Safe, intelligent Docker container management — fleet status, lifecycle operations, cleanup, compose stacks, troubleshooting, and security hardening. Classif...
---
name: docker-pilot
version: 1.0.0
description: "Safe, intelligent Docker container management — fleet status, lifecycle operations, cleanup, compose stacks, troubleshooting, and security hardening. Classifies every command by risk level (READ / RISKY / DESTRUCTIVE) with mandatory confirmation gates. Use when managing Docker containers, images, volumes, networks, compose stacks, or debugging container issues."
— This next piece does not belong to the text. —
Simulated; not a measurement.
{"formula": "Tl2Cu2PuTe4", "space_group": "C2/m", "property": "relaxed structure and formation energy", "method": {"name": "r²SCAN+rVV10", "program": "dft", "known_error": "On compounds of Pa to Cm in our tests, with or without rVV10, it missed over 50 measured formation enthalpies by 0.07 to 0.08 eV per atom and 147 volumes by 2.2% on average."}, "notes": ["A learned potential took the relaxation's first steps, and DFT finished it. No distortion of lower symmetry was looked for, except any that an order of spins or orbitals brings, so the crystal may be unstable against one.", "The values with spin–orbit coupling rest on a further run, with no atom moved and the spins started along c. All the others leave it out. With Pa to Cm we haven't tested the coupling's effect on the formation energy against measurement, and it can differ much between functionals and between programs.", "The hull is built from a list of measured and predicted phases of these elements, in the same method. Most of those were relaxed by a learned potential and then loosely by DFT, which in a few left the potential's cell as it was.", "In our tests the cohesive energies of 22 transition metals missed by 0.4 eV per atom on average, and a compound carries its elements' errors in proportion.", "In our tests the cohesive energies of Th to Cm missed by up to 1 eV per atom.", "Without spin–orbit coupling, which lowers free atoms of Tl, Pb, Bi and Po, the cohesive energy is too high.", "The density takes Pu's mass number as 244.", "A label such as Te1 counts that element's sites, in the structure's order.", "The formation energy is relative to hcp Tl, fcc Cu, distorted δ-Pu (not its usual form, antiferromagnetic in r²SCAN+rVV10, unlike the real metal) and trigonal Te.", "Our list of phases has no other structure of this formula, so none was compared.", "A partly filled 5f shell has several states in r²SCAN, and a calculation can end in one that is up to 0.1 eV per atom above the lowest, with another gap and another ranking of the magnetic orders. In our tests, r²SCAN's volumes for metals with moments on plutonium ran from 6% too small to 10% too large.", "The moments on plutonium are the spins alone, without the orbital moment, which opposes the spin and is usually as large or larger. The real moments on plutonium, and their order, may be quite different, and in many such metals they vanish. With five 5f electrons plutonium's real moment is about 1 μB at most, and with six it is zero, so a larger spin here doesn't mean a larger real moment.", "Plutonium has no stable isotope, so this crystal is radioactive.", "r²SCAN+rVV10 can give a metal moments that are too large, or that the real one lacks, and can choose the wrong order."], "caution": "Some of these results are doubtful; see the notes after them.", "structure": {"cell": {"a": 15.601, "b": 4.248, "c": 8.355, "beta": 109.61}, "sites": [["Tl", "4i", 0.1334, 0, 0.5566], ["Cu", "4i", 0.3128, 0, 0.0059], ["Pu", "2a", 0, 0, 0], ["Te", "4i", 0.2048, 0, 0.1907], ["Te", "4i", 0.4739, 0, 0.2432]], "relaxed_in": "r²SCAN+rVV10", "before_relaxation": {"source": "a calculated one from the Alexandria database", "space_group": "C2/m", "cell": {"a": 15.754, "b": 4.261, "c": 8.521, "beta": 108.92}, "sites": [["Tl", "4i", 0.1331, 0, 0.5625], ["Cu", "4i", 0.3134, 0, 0.0075], ["Pu", "2a", 0, 0, 0], ["Te", "4i", 0.2033, 0, 0.1882], ["Te", "4i", 0.4743, 0, 0.2399]]}}, "values": {"formation_energy_eV_per_atom": -0.553, "energy_above_hull_meV_per_atom": 13, "cohesive_energy_eV_per_atom": 3.52, "band_gap_eV": 0.0, "states_at_fermi_level_per_eV_per_atom": 0.22, "unenhanced_sommerfeld_coefficient_mJ_per_K2_per_mol_of_atoms": 0.53, "density_g_per_cm3": 8.22, "volume_Å3_per_atom": 28.98, "magnetic_order": "antiferromagnetic", "kind_of_order_is_decided_in_this_method": true, "net_moment_μB_per_formula_unit": 0.0, "formation_energy_with_spin_orbit_eV_per_atom": -0.522, "band_gap_with_spin_orbit_eV": 0.0, "states_at_fermi_level_with_spin_orbit_per_eV_per_atom": 0.28, "dimensions_of_bonding": 3, "is_polar": false, "nearest_neighbours_Å": {"Cu–Te": 2.63, "Pu–Te": 3.05, "Tl–Te": 3.43}, "neighbours": {"Tl": "7 Te at 3.43 to 3.63 Å", "Cu": "4 Te (1 at 2.63 and 3 at 2.64 Å) and 2 Cu at 2.87 Å [CuTe₄ tetrahedron, angles 101 to 114°]", "Pu": "6 Te (2 at 3.05 and 4 at 3.06 Å) [PuTe₆ octahedron]", "Te1": "3 Cu at 2.64 Å, 1 Pu at 3.05 Å and 3 Tl (2 at 3.43 and 1 at 3.59 Å)", "Te2": "1 Cu at 2.63 Å, 2 Pu at 3.06 Å and 4 Tl (2 at 3.46 and 2 at 3.63 Å)"}, "shortest_distances_of_other_pairs_Å": {"Cu–Pu": 3.62, "Tl–Cu": 3.86, "Tl–Tl": 3.95}, "lowest_mixture_of_other_formulas": [{"formula": "TlCu2Te2", "space_group": "I4/mmm", "share_of_atoms": 0.556, "formation_energy_eV_per_atom": -0.184, "structure_is_from": "the Materials Project"}, {"formula": "TlPuTe2", "space_group": "R-3m", "share_of_atoms": 0.444, "formation_energy_eV_per_atom": -1.043, "structure_is_from": "Alexandria"}], "energy_above_that_mixture_meV_per_atom": 13}, "notes_on_the_results": {"notes": ["The states at the Fermi level are averaged over about 0.1 eV. Its bands overlap so little that this average may be what gives it most of them, so they and the Sommerfeld coefficient are only rough.", "Through its 7 Te, Tl shares faces with 3 Tl and 1 Pu, edges with 4 Tl, 3 Cu and 1 Pu, and corners with 7 Cu and 6 Pu. Through its 4 Te, Cu shares edges with 3 Tl, 2 Cu and 2 Pu, and corners with 7 Tl, 2 Cu (Cu–Te–Cu 107°) and 1 Pu. Through its 6 Te, Pu shares faces with 2 Tl, edges with 2 Tl, 4 Cu and 2 Pu, and corners with 12 Tl and 2 Cu.", "In its magnetic order, a distortion shifts atoms by up to 0.04 Å, which is averaged out in the structure that is given.", "It has no gap, as the valence and conduction bands overlap, by at least 0.05 eV. DFT can miss strong correlation in the 5f bands of plutonium, so the real states at the Fermi level may be quite different.", "With spin–orbit coupling it has no gap, as the valence and conduction bands overlap by at least 0.05 eV. Without it there is none, as they overlap by at least 0.05 eV. The two overlaps come from different k-points, so a change in them needn't all be the coupling's."]}, "run_times": {"relaxation_and_ground_state": ["The learned potential PET-OMat, first guess at the structure, which DFT may not use (9 atoms): 10 s on 4 vCPUs (AMD EPYC).", "r²SCAN+rVV10 single point (9 atoms, 36 k-points, spin-polarised): 2.7 min on 4 vCPUs (Intel Xeon).", "r²SCAN+rVV10 single point, 11 runs (spin-polarised, light settings): from 57 s (9 atoms, 192 k-points) to 7.2 min (36 atoms, 90 k-points) on 16 vCPUs, summing to 32 min.", "r²SCAN+rVV10 relaxation, 3 runs (spin-polarised): from 3.8 min (9 atoms, 432 k-points, 2 steps) to 16 min (18 atoms, 180 k-points, 3 steps) on 16 vCPUs (Intel Xeon), summing to 28 min.", "r²SCAN+rVV10 relaxation (18 atoms, 80 k-points, spin-polarised, 11 steps): 70 min on 32 vCPUs (Intel Xeon).", "r²SCAN+rVV10 relaxation, with its SCF unconverged (18 atoms, 80 k-points, spin-polarised): 6.7 min on 16 vCPUs (Intel Xeon).", "r²SCAN+rVV10 single point with band energies, 2 runs (18 atoms, 180 k-points, spin-polarised): 18 min (bands at 277 k-points) and 19 min (bands at 44 k-points) on 32 vCPUs (Intel Xeon).", "r²SCAN+rVV10 single point with density of states (18 atoms, 36 k-points, 288-point k-mesh for the density of states, spin-polarised): 5.8 min on 16 vCPUs (Intel Xeon).", "r²SCAN+rVV10+SOC single point with density of states, with its SCF unconverged (18 atoms, 36 k-points, 288-point k-mesh for the density of states): 47 min on 16 vCPUs (Intel Xeon).", "r²SCAN+rVV10+SOC single point with density of states (18 atoms, 36 k-points, 288-point k-mesh for the density of states): 49 min on 32 vCPUs (Intel Xeon).", "r²SCAN+rVV10+SOC single point with band energies, with its SCF unconverged, 2 runs (18 atoms, 36 k-points, bands at 14 k-points): 25 to 72 min each on 16 vCPUs (Intel Xeon).", "r²SCAN+rVV10+SOC single point with band energies (18 atoms, 36 k-points, bands at 14 k-points): 43 min on 32 vCPUs (Intel Xeon).", "Together these used 164 vCPU-hours."]}}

decomposes"], "optB88-vdW": ["stays unless it decomposes", "stays unless it decomposes", "stays unless it decomposes"]}, "Si₃N₄": {"r²SCAN+rVV10": ["stays", "stays", "stays"], "rev-vdW-DF2": ["stays", "stays", "stays"], "optB88-vdW": ["stays", "stays", "stays"], "HSE06-D3(BJ)": ["stays", "stays", "stays"], "ωB97M-V": ["stays", "stays", "stays"]}}, "log10_of_the_precursor's_uptake_on_W(110)_over_that_on_Si₃N₄": {"without the inhibitor": {"r²SCAN+rVV10": [0.0, 0.1, 0.5], "rev-vdW-DF2": [0.0, 0.5, "0.4 to 1.4"], "optB88-vdW": [0.0, 0.0, 0.4], "spread": [0.0, 0.5, 1.0]}, "with a full layer wherever the inhibitor stays": {"r²SCAN+rVV10": [8.6, 8.0, 7.6], "rev-vdW-DF2": [11.1, 9.9, 9.2], "optB88-vdW": [9.4, 8.7, 8.1], "spread": [2.5, 1.9, 1.6]}, "with one molecule missing from each such layer": {"r²SCAN+rVV10": [5.3, 5.5, 5.5], "rev-vdW-DF2": [6.6, 6.5, 6.4], "optB88-vdW": [4.4, 4.8, 5.0], "spread": [2.2, 1.7, 1.4]}}, "at_400_C": {"the inhibitor": "By r²SCAN+rVV10, on W(110) the inhibitor stays unless it decomposes, and on Si₃N₄ it stays. On W(110) no rate is given for the layer's loss by heat or H₂. On Si₃N₄ each of its molecules keeps a reactive group on its Si, whose further reactions are left out. On Si₃N₄ no rate is given for the layer's loss by H₂.", "without the inhibitor": "By r²SCAN+rVV10, on W(110) the precursor binds by 6.8 eV and stays, and is assumed to be taken up at every collision, which is an upper limit, as any barrier on its way in is left out. On Si₃N₄ the precursor is taken up by reacting (N–H* + MoCl₅ → N–MoCl₄* + HCl), at about 10^4 s⁻¹. On Si₃N₄ that uptake is an empty site's, but most sites hold the whole molecule, and so react at about 10^2 s⁻¹. Its calculated uptake is within tenfold on the two by all 3 methods. It's over 1 s⁻¹ on both by all 3 methods.", "with a full layer wherever the inhibitor stays": "By r²SCAN+rVV10, on W(110) the precursor binds by 2.8 eV and stays, and is assumed to be taken up at every collision, which is an upper limit, as any barrier on its way in is left out. On W(110) the inhibitors move aside by up to 1.8 Å, with no barrier calculated for that, so the layer may block more than this. On Si₃N₄ the precursor is taken up by reacting (N–H* + MoCl₅ → N–MoCl₄* + HCl), at very roughly 10^-4 s⁻¹. On Si₃N₄ the top is no saddle, so the rate is rough. On Si₃N₄ some sorts of reaction weren't searched, and could be faster. Its calculated uptake is at least tenfold faster on W(110) by all 3 methods.", "with one molecule missing from each such layer": "By r²SCAN+rVV10, on W(110) the precursor binds by 6.6 eV and stays, and is assumed to be taken up at every collision, which is an upper limit, as any barrier on its way in is left out. On W(110) the inhibitors move aside by up to 3.2 Å, with no barrier calculated for that, so the layer may block more than this. On Si₃N₄ the precursor is taken up by reacting (N–H* + MoCl₅ → N–MoCl₄* + HCl), at about 10^-1 s⁻¹. On Si₃N₄ some sorts of reaction weren't searched, and could be faster. Its calculated uptake is at least tenfold faster on W(110) by all 3 methods."}}, "run_times": {"about": "Measured hours of all the calculations that this pair draws on, most of which other records share. A card is a GPU.", "programs": ["dft", "dft", "PET-MAD-S 1.6.0", "simple-dftd3 1.7"], "r²SCAN+rVV10": {"core_hours": 765.37}, "rev-vdW-DF2": {"core_hours": 118.42}, "optB88-vdW": {"core_hours": 96.59}, "HSE06-D3(BJ)": {"core_hours": 58.8, "card_hours": 0.07}, "ωB97M-V": {"core_hours": 79.57, "card_hours": 0.01}, "searches, and other runs": {"core_hours": 280.48, "card_hours": 0.16}}}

changelog: Initial release — fleet view, safety classification, cleanup playbook, compose setup, troubleshooting runbooks, Telegram formatting
metadata: {"clawdbot":{"emoji":"🚢","requires":{"bins":["docker"]},"os":["linux","darwin","win32"]}}
---
# Docker Pilot 🚢
Safe, intelligent Docker management. Not just a command reference — an operational guide that classifies risk, protects critical services, and formats output for chat.
## When to Use
Use when the task involves Docker, Dockerfiles, containers, images, Compose, volumes, networking, debugging, or any container lifecycle operation. This is the **default Docker skill** — apply it whenever Docker work appears.
## Companion Skills
This skill **extends** the existing ClawHub `docker` skill (v1.0.4 by ivangdavila). Install both for full coverage:
- `clawhub install docker` — Dockerfile patterns, image building, security hardening reference
- `clawhub install docker-pilot` — Operational management, safety rails, fleet view, troubleshooting
---
## Safety Architecture ⚠️
Every Docker command is classified by risk level. **Follow these rules without exception.**
### 🟢 READ (Safe — Can Always Run)
No side effects. Use freely.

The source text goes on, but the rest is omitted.